There is a debate of course as to how far you should go in terms of taste and what is acceptable for your brand.
Companies getting it wrong on Twitter
Compare this with other companies such as TSB. In April last year it had a serious IT issue arising from an upgrade resulting in thousands of customers not being able to access their account, whilst others encountered fraud on their account. It did not communicate well with customers.
If you are experiencing difficulties logging in to Internet Banking please go directly to the TSB website (https://t.co/SIE6EzLVZk) and click on “Log In” rather than using any bookmark or saved links.
— TSB (@TSB) May 1, 2018
TSB lost financially https://www.telegraph.co.uk/business/2018/07/27/tsb-plunges-heavy-loss-176m-hit-fiasco/ and in September 2018 the CEO, Paul Pester, stepped down.
How you deal with mistakes on Twitter
Although perhaps one cannot compare personal finance with a fast food, it does show how TSB could have handled the matter better and perhaps not lost the customers it did. Keeping people up to date, responding to people on social people may well have ensured that it did not lose the number of customers it undoubtedly did. Every company makes mistakes, it is how it deals with them that matters.

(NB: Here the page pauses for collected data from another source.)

Computed values

BLYP run on NiPdFe (space group Imm2), (010) facet, 7.0-Å-thick slab finished: work function = 4.0 eV
PBE+D3(BJ) run on TiPtTe4 (space group C2/m) finished: density = 8.172 g/cm³, mean distance to the nearest neighbour = 2.726 Å, lattice constant a = 13.52 Å, lattice constant b = 3.882 Å, lattice constant c = 6.707 Å, β of the conventional cell = 119.6 °
LDA run on A15-type V3Ge (remark: doubtful: the average over energy may be far from the value at the Fermi level itself, and can even change the other way) finished: density of states within about 0.4 eV of the Fermi level = 1.146 states/eV per atom
HSE06@PBE run on SrTe2 (space group Pa-3), (001) facet, 7.9-Å-thick slab finished: ionization energy = 5.6 eV
r2SCAN run on GaAlTe2, 2D form finished: energy of mixing from AlTe and GaTe as such sheets = -19.36 meV/atom
HSE06@PBE run on CdMgSe2 (space group P3m1), (11-20) facet, 6.4-Å-thick slab finished: computed smallest direct gap = 3.029 eV
r²SCAN+rVV10 run on NbO (space group Pm-3m) finished: volume = 12 Å³/atom; vs experiment: volume 12.44 Å³/atom (diffraction)
LDA run on Pd2ThSi2 (space group I4/mmm), (100) facet, 4.2-Å-thick slab finished: surface energy = 1.9 J/m2
PBE run on Sn2CuAuNi4 (space group R-3m), V_Au^0 center, 32-atom supercell, elemental reference states (remark: doubtful: it includes the strain energy of another functional's geometry) finished: formation energy = 0.6 eV
PBEsol run on rutile hafnium oxide, V_Hf^0 center, simulation box of 24 atoms finished: computed gap between filled and empty levels = 0.000 eV
SevenNet-l3i5 (machine-learned potential) run on 1T-titanium ditelluride (remark: doubtful: it includes the strain energy of another functional's geometry) finished: formation energy = -0.7 eV/atom; vs experiment: formation enthalpy -50.9 kcal/mol
PBE run on SiGe (space group R-3m), As_Ge center (next to 4 Ge), 1 out of 16 finished: substitution energy = 0.4 eV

{"compound": "platinum cobalt silicide (Pt6CoSi7)", "space_group": "P4/mmm, no. 123", "method": "DFT-HSE06", "remark": "without LO-TO splitting", "top zone-centre optical mode [1/cm]": 420}
{"compound": "AgBSi4N4", "space_group": "P-43m, no. 215", "method": "BLYP", "remark": "without LO-TO splitting", "top zone-centre optical mode [1/cm]": 1190}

A few years ago, I helped someone on Twitter. The company was trying to fob her off getting a refund. I got her a refund. The company’s Twitter team blocked me. That move backfired badly because I then spent the next hour looking for people who were complaining to the company and helped them with their consumer rights! Never underestimate what people will do on social media, for whatever reason!
Using feedback on Twitter to improve your products
To use KFC as an example again… KFC has always been criticised for its poor chips but last year chips went chunky with skins on and were, in my opinion,. much improved. Story around this here.
In its social media campaign to raise awareness of the new chips it went even further than acknowledging that it was down to customers’ feedback. It went back four years and used old tweets. That’s really listening and responding to customers. (Not that it should have taken four years, but you get the idea!)
The future for companies and Twitter
Companies ignore the value and impact of social media at their peril. Social media is where the majority of your customers are. You need to engage with them where they hang out. The better companies not only keep customers informed and engage with them, they actively reach out and ask opinions. Not only are you showing that you value customers but you would get some useful feedback too. AND it’s cheaper than traditional media.